The records below are to be retyped in full. Keep every word.

═════ Input data ═════

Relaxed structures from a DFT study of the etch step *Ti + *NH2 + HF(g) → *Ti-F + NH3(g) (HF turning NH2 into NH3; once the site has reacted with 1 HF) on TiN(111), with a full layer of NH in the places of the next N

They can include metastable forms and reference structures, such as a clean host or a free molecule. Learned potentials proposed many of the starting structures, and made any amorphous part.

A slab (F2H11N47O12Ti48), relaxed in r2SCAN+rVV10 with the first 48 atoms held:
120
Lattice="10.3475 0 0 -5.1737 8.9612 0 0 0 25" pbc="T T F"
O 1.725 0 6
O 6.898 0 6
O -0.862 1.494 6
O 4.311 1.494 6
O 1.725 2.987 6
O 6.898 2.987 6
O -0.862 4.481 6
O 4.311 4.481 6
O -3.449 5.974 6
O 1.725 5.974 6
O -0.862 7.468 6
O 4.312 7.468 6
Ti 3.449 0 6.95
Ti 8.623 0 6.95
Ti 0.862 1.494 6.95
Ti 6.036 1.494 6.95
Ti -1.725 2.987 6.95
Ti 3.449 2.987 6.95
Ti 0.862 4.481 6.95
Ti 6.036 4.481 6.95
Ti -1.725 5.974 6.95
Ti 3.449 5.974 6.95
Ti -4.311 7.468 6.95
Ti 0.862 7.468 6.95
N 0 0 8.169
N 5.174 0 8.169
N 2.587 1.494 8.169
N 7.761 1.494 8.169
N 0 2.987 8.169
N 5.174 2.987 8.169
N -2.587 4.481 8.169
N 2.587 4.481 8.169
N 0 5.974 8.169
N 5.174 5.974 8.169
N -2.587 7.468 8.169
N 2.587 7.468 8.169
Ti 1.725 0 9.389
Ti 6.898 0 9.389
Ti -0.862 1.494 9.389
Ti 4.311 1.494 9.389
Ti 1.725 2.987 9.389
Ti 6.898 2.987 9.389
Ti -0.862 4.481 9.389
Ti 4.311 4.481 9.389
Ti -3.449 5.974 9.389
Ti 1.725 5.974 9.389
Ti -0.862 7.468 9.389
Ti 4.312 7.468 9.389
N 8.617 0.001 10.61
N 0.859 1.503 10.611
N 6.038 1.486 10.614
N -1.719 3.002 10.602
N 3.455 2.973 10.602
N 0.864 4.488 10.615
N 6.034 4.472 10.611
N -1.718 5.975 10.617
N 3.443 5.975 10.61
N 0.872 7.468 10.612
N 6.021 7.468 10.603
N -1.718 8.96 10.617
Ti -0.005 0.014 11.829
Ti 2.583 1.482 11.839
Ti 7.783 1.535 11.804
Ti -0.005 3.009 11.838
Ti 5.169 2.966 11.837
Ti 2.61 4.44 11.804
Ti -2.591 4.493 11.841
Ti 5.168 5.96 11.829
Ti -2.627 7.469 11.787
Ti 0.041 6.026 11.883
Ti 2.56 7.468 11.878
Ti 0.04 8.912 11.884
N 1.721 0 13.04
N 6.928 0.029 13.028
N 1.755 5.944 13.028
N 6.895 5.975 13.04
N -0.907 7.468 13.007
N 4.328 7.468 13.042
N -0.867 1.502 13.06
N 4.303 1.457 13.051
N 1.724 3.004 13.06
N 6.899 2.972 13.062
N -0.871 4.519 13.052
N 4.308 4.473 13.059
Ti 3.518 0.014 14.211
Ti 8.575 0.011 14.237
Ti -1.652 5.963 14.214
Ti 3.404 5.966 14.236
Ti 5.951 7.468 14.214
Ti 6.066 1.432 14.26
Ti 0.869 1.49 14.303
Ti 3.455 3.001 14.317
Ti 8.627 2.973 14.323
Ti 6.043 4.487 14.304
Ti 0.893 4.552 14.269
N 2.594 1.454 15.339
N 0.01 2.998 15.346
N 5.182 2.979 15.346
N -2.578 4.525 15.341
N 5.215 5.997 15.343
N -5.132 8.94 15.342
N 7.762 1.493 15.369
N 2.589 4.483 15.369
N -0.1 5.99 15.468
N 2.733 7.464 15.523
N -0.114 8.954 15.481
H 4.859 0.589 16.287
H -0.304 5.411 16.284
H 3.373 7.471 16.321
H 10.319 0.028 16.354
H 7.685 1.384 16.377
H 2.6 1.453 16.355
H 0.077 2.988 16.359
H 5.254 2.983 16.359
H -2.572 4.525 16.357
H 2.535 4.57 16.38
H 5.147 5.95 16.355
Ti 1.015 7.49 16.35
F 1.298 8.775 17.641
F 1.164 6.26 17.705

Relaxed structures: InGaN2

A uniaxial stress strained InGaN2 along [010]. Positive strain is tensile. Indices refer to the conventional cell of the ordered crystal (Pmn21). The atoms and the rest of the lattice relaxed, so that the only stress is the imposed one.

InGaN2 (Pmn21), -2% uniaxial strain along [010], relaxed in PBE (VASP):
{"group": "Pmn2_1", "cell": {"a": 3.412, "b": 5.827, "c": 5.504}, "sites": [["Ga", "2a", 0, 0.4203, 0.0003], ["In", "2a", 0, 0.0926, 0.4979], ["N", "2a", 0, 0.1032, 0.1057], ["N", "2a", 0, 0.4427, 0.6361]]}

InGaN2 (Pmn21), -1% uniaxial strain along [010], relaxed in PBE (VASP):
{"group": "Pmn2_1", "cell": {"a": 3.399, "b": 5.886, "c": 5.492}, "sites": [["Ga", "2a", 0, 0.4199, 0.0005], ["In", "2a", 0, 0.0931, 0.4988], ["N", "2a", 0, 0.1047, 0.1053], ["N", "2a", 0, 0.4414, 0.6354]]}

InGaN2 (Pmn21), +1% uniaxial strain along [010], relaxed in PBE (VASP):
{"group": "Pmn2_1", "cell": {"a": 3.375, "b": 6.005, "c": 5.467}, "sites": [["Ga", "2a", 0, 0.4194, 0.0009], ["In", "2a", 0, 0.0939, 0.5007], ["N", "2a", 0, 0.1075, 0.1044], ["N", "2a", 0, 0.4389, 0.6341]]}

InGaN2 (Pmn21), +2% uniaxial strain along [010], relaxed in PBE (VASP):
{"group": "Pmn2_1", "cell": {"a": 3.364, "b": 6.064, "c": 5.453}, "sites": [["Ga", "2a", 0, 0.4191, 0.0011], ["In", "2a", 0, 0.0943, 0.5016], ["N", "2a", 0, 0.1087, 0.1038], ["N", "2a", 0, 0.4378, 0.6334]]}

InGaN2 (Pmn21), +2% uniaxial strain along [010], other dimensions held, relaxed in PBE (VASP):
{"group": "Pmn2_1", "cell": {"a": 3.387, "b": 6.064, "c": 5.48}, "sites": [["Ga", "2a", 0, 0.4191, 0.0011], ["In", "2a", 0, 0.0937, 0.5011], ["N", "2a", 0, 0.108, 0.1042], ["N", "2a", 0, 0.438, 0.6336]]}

═════

Answer space:
Relaxed structures from a DFT study of the etch step *Ti + *NH2 + HF(g) → *Ti-F + NH3(g) (HF turning NH2 into NH3; once the site has reacted with 1 HF) on TiN(111), with a full layer of NH in the places of the next N

They can include metastable forms and reference structures, such as a clean host or a free molecule. Learned potentials proposed many of the starting structures, and made any amorphous part.

A slab (F2H11N47O12Ti48), relaxed in r2SCAN+rVV10 with the first 48 atoms held:
120
Lattice="10.3475 0 0 -5.1737 8.9612 0 0 0 25" pbc="T T F"
O 1.725 0 6
O 6.898 0 6
O -0.862 1.494 6
O 4.311 1.494 6
O 1.725 2.987 6
O 6.898 2.987 6
O -0.862 4.481 6
O 4.311 4.481 6
O -3.449 5.974 6
O 1.725 5.974 6
O -0.862 7.468 6
O 4.312 7.468 6
Ti 3.449 0 6.95
Ti 8.623 0 6.95
Ti 0.862 1.494 6.95
Ti 6.036 1.494 6.95
Ti -1.725 2.987 6.95
Ti 3.449 2.987 6.95
Ti 0.862 4.481 6.95
Ti 6.036 4.481 6.95
Ti -1.725 5.974 6.95
Ti 3.449 5.974 6.95
Ti -4.311 7.468 6.95
Ti 0.862 7.468 6.95
N 0 0 8.169
N 5.174 0 8.169
N 2.587 1.494 8.169
N 7.761 1.494 8.169
N 0 2.987 8.169
N 5.174 2.987 8.169
N -2.587 4.481 8.169
N 2.587 4.481 8.169
N 0 5.974 8.169
N 5.174 5.974 8.169
N -2.587 7.468 8.169
N 2.587 7.468 8.169
Ti 1.725 0 9.389
Ti 6.898 0 9.389
Ti -0.862 1.494 9.389
Ti 4.311 1.494 9.389
Ti 1.725 2.987 9.389
Ti 6.898 2.987 9.389
Ti -0.862 4.481 9.389
Ti 4.311 4.481 9.389
Ti -3.449 5.974 9.389
Ti 1.725 5.974 9.389
Ti -0.862 7.468 9.389
Ti 4.312 7.468 9.389
N 8.617 0.001 10.61
N 0.859 1.503 10.611
N 6.038 1.486 10.614
N -1.719 3.002 10.602
N 3.455 2.973 10.602
N 0.864 4.488 10.615
N 6.034 4.472 10.611
N -1.718 5.975 10.617
N 3.443 5.975 10.61
N 0.872 7.468 10.612
N 6.021 7.468 10.603
N -1.718 8.96 10.617
Ti -0.005 0.014 11.829
Ti 2.583 1.482 11.839
Ti 7.783 1.535 11.804
Ti -0.005 3.009 11.838
Ti 5.169 2.966 11.837
Ti 2.61 4.44 11.804
Ti -2.591 4.493 11.841
Ti 5.168 5.96 11.829
Ti -2.627 7.469 11.787
Ti 0.041 6.026 11.883
Ti 2.56 7.468 11.878
Ti 0.04 8.912 11.884
N 1.721 0 13.04
N 6.928 0.029 13.028
N 1.755 5.944 13.028
N 6.895 5.975 13.04
N -0.907 7.468 13.007
N 4.328 7.468 13.042
N -0.867 1.502 13.06
N 4.303 1.457 13.051
N 1.724 3.004 13.06
N 6.899 2.972 13.062
N -0.871 4.519 13.052
N 4.308 4.473 13.059
Ti 3.518 0.014 14.211
Ti 8.575 0.011 14.237
Ti -1.652 5.963 14.214
Ti 3.404 5.966 14.236
Ti 5.951 7.468 14.214
Ti 6.066 1.432 14.26
Ti 0.869 1.49 14.303
Ti 3.455 3.001 14.317
Ti 8.627 2.973 14.323
Ti 6.043 4.487 14.304
Ti 0.893 4.552 14.269
N 2.594 1.454 15.339
N 0.01 2.998 15.346
N 5.182 2.979 15.346
N -2.578 4.525 15.341
N 5.215 5.997 15.343
N -5.132 8.94 15.342
N 7.762 1.493 15.369
N 2.589 4.483 15.369
N -0.1 5.99 15.468
N 2.733 7.464 15.523
N -0.114 8.954 15.481
H 4.859 0.589 16.287
H -0.304 5.411 16.284
H 3.373 7.471 16.321
H 10.319 0.028 16.354
H 7.685 1.384 16.377
H 2.6 1.453 16.355
H 0.077 2.988 16.359
H 5.254 2.983 16.359
H -2.572 4.525 16.357
H 2.535 4.57 16.38
H 5.147 5.95 16.355
Ti 1.015 7.49 16.35
F 1.298 8.775 17.641
F 1.164 6.26 17.705

Relaxed structures: InGaN2

A uniaxial stress strained InGaN2 along [010]. Positive strain is tensile. Indices refer to the conventional cell of the ordered crystal (Pmn21). The atoms and the rest of the lattice relaxed, so that the only stress is the imposed one.

InGaN2 (Pmn21), -2% uniaxial strain along [010], relaxed in PBE (VASP):
{"group": "Pmn2_1", "cell": {"a": 3.412, "b": 5.827, "c": 5.504}, "sites": [["Ga", "2a", 0, 0.4203, 0.0003], ["In", "2a", 0, 0.0926, 0.4979], ["N", "2a", 0, 0.1032, 0.1057], ["N", "2a", 0, 0.4427, 0.6361]]}

InGaN2 (Pmn21), -1% uniaxial strain along [010], relaxed in PBE (VASP):
{"group": "Pmn2_1", "cell": {"a": 3.399, "b": 5.886, "c": 5.492}, "sites": [["Ga", "2a", 0, 0.4199, 0.0005], ["In", "2a", 0, 0.0931, 0.4988], ["N", "2a", 0, 0.1047, 0.1053], ["N", "2a", 0, 0.4414, 0.6354]]}

InGaN2 (Pmn21), +1% uniaxial strain along [010], relaxed in PBE (VASP):
{"group": "Pmn2_1", "cell": {"a": 3.375, "b": 6.005, "c": 5.467}, "sites": [["Ga", "2a", 0, 0.4194, 0.0009], ["In", "2a", 0, 0.0939, 0.5007], ["N", "2a", 0, 0.1075, 0.1044], ["N", "2a", 0, 0.4389, 0.6341]]}

InGaN2 (Pmn21), +2% uniaxial strain along [010], relaxed in PBE (VASP):
{"group": "Pmn2_1", "cell": {"a": 3.364, "b": 6.064, "c": 5.453}, "sites": [["Ga", "2a", 0, 0.4191, 0.0011], ["In", "2a", 0, 0.0943, 0.5016], ["N", "2a", 0, 0.1087, 0.1038], ["N", "2a", 0, 0.4378, 0.6334]]}

InGaN2 (Pmn21), +2% uniaxial strain along [010], other dimensions held, relaxed in PBE (VASP):
{"group": "Pmn2_1", "cell": {"a": 3.387, "b": 6.064, "c": 5.48}, "sites": [["Ga", "2a", 0, 0.4191, 0.0011], ["In", "2a", 0, 0.0937, 0.5011], ["N", "2a", 0, 0.108, 0.1042], ["N", "2a", 0, 0.438, 0.6336]]}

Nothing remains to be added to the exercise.